The American troops caught up with the procession in a woods near Waldenburg, and they are now housed in what was formerly a Hitler Jugend headquarters. Six hundred of the slave workers are girls and women from Hungary, while the other 200 are men from all sections of Europe.

A spokesman for the group, Ludwig Parke, a former Berlin economist, told a Jewish Telegraphic Agency correspondent that they had been at the Altenberg factory for many months, working twelve hours daily. Originally, the women had been sent to the Oswiecim death camp, where most of their relatives were gassed and cremated.

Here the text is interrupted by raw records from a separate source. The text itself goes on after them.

{"compound": "ZrV3C2As2", "space_group": "P3m1, no. 156", "method": "ML-r²SCAN", "absorptive part of the interband relative permittivity at 0.75 eV": 48.0}
{"compound": "barium magnesium gold boride Ba2MgAu3B4", "space_group": "P-4m2, no. 115", "method": "ML-r²SCAN", "absorptive part of the interband relative permittivity at 0.75 eV": 28.9}
{"compound": "lanthanum gold germanide La2AuGe", "space_group": "Cmcm, no. 63", "method": "ML-r²SCAN+rVV10", "absorptive part of the interband relative permittivity at 0.75 eV": 28.2}
{"compound": "Zn8Si2B", "space_group": "C2/m, no. 12", "method": "ML-r²SCAN", "absorptive part of the interband relative permittivity at 0.75 eV": 41.1}
{"compound": "zirconium platinum silicide Zr5Pt6Si", "space_group": "Immm, no. 71", "method": "ML-r²SCAN", "absorptive part of the interband relative permittivity at 0.75 eV": 51.2}
{"compound": "titanium tantalum aluminum carbide TiTaAlC", "space_group": "P-3m1, no. 164", "method": "ML-r²SCAN", "absorptive part of the interband relative permittivity at 0.75 eV": 37.0}
{"compound": "BaLa2Be12Zn2Au", "space_group": "P-3m1", "method": "ML-r²SCAN", "absorptive part of the interband relative permittivity at 0.75 eV": 48.2}
{"compound": "barium iridium arsenide BaIrAs", "space_group": "I4_1md, no. 109", "method": "ML-r²SCAN+rVV10", "absorptive part of the interband relative permittivity at 0.75 eV": 26.5}
{"compound": "WReCo2", "space_group": "P-6m2", "method": "ML-r²SCAN", "absorptive part of the interband relative permittivity at 0.75 eV": 56}
{"compound": "Ca2Nb3PPd3", "space_group": "C2/m, no. 12", "method": "ML-r²SCAN", "absorptive part of the interband relative permittivity at 0.75 eV": 39.9}
{"compound": "InS2Bi", "space_group": "P4/mmm", "method": "ML-r²SCAN+rVV10", "absorptive part of the interband relative permittivity at 0.75 eV": 9.2}
{"compound": "Y4GeRh2N2", "space_group": "P4_2mc, no. 105", "method": "ML-r²SCAN", "absorptive part of the interband relative permittivity at 0.75 eV": 23.9}
{"compound": "Ta3SbSe8", "space_group": "P63mc", "method": "ML-r²SCAN", "absorptive part of the interband relative permittivity at 0.75 eV": 15.3}
{"compound": "Ca-Ag-Zn-Sn compound Ca2Ag4Zn3Sn", "space_group": "P-4m2, no. 115", "method": "ML-r²SCAN", "absorptive part of the interband relative permittivity at 0.75 eV": 61}
{"compound": "Be4ZnGe7Pd12", "space_group": "Amm2, no. 38", "method": "ML-r²SCAN", "absorptive part of the interband relative permittivity at 0.75 eV": 43.3}
{"compound": "Nb-Cu-In compound NbCu4In", "space_group": "F-43m, no. 216", "method": "ML-r²SCAN", "absorptive part of the interband relative permittivity at 0.75 eV": 47.4}
{"compound": "americium indium oxide Am3InO", "space_group": "P6_3/mmc, no. 194", "method": "ML-r²SCAN", "absorptive part of the interband relative permittivity at 0.75 eV": 33.8}
{"compound": "Sr-In-Ga compound SrInGa3", "space_group": "Cmcm, no. 63", "method": "ML-r²SCAN", "absorptive part of the interband relative permittivity at 0.75 eV": 30.4}
{"compound": "Mg5IIn4", "space_group": "P2/m, no. 10", "method": "ML-r²SCAN", "absorptive part of the interband relative permittivity at 0.75 eV": 63}
{"compound": "Y6Sn2PBi3", "space_group": "P4/mmm, no. 123", "method": "ML-r²SCAN+rVV10", "absorptive part of the interband relative permittivity at 0.75 eV": 15.9}
{"compound": "BaRh2GeBi", "space_group": "P2_1/m, no. 11", "method": "ML-r²SCAN", "absorptive part of the interband relative permittivity at 0.75 eV": 43.0}
{"compound": "Pt-Cu-Al compound Pt4Cu4Al", "space_group": "R3m, no. 160", "method": "ML-r²SCAN", "absorptive part of the interband relative permittivity at 0.75 eV": 45.6}
{"compound": "Ti-Ag-Pt-Cu compound TiAgPtCu", "space_group": "I-4m2, no. 119", "method": "ML-r²SCAN", "absorptive part of the interband relative permittivity at 0.75 eV": 39.9}
{"compound": "Sc-Cu-Al compound Sc3Cu2Al9", "space_group": "Immm, no. 71", "method": "ML-r²SCAN", "absorptive part of the interband relative permittivity at 0.75 eV": 46.7}
{"compound": "TaAlCrGa8Ir", "space_group": "Cmcm, no. 63", "method": "ML-r²SCAN", "absorptive part of the interband relative permittivity at 0.75 eV": 28.4}
{"compound": "magnesium copper nitride Mg2CuN", "space_group": "Cmcm, no. 63", "method": "ML-r²SCAN", "absorptive part of the interband relative permittivity at 0.75 eV": 12.1}
{"compound": "Sc-Ru-Ti compound ScRuTi2", "space_group": "R3m, no. 160", "method": "ML-r²SCAN", "absorptive part of the interband relative permittivity at 0.75 eV": 42.5}
{"compound": "Na7Si4Tc3Rh6Pb3", "space_group": "P-6m2, no. 187", "method": "ML-r²SCAN", "absorptive part of the interband relative permittivity at 0.75 eV": 29.7}
{"compound": "Y-Ni-Ga compound Y3Ni2Ga4", "space_group": "C2/m, no. 12", "method": "ML-r²SCAN", "absorptive part of the interband relative permittivity at 0.75 eV": 46.1}
{"compound": "Sr-Au-In compound Sr2Au2In3", "space_group": "C2/m, no. 12", "method": "ML-r²SCAN", "absorptive part of the interband relative permittivity at 0.75 eV": 51.1}
{"compound": "Hg-Mg-Al compound HgMgAl", "space_group": "P-62m, no. 189", "method": "ML-r²SCAN", "absorptive part of the interband relative permittivity at 0.75 eV": 60}
{"compound": "Ni-Pd compound NiPd2", "space_group": "Immm, no. 71", "method": "ML-r²SCAN", "absorptive part of the interband relative permittivity at 0.75 eV": 51.2}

Some of them had their children snatched from them and saw them crushed against a wall.

The men, most of whom are in their thirties, were sent to Altenberg from the Buchenwald concentration camp. Panke said that he had been sent to Oswiecim in a transport of 74 Jews from Berlin. Of seventy who survived the journey, 54 were gassed at the camp and 15 died in various ways. Panke is the only survivor. At the munitions factory, he said, he had become a supervisor of 70 machines. He added, “I am an old concentration camp fox. Of the 70 machines, only 30 worked daily.”

Elizabeth Kovach, a pretty young girl from Czechoslovakia, who has an uncle in the town of Canadian, Oklahoma, said that one of her three sisters have survived. Two are missing. “I confess I did the best to work well for twelve hours, standing at a heavy non-automatic push machine,” she said, “I worked hard for fear of being sent back to Oswiecim.”

The women described how their heads were shaved at Oswiecim and other hornors to which they were subjected at the camp, where they lived in constant proximity to mounds of gassed bodies. They said that they were fed bromides in their food to induce a general forgetfullness, and that they were in a half-Zombie state from which they are only now emerging.

The liberated slaves revealed that they had been forced to remain at their machines until just before they began their forced evacuation. The only food they received on the thirty-mile trek were 200 grams of bread.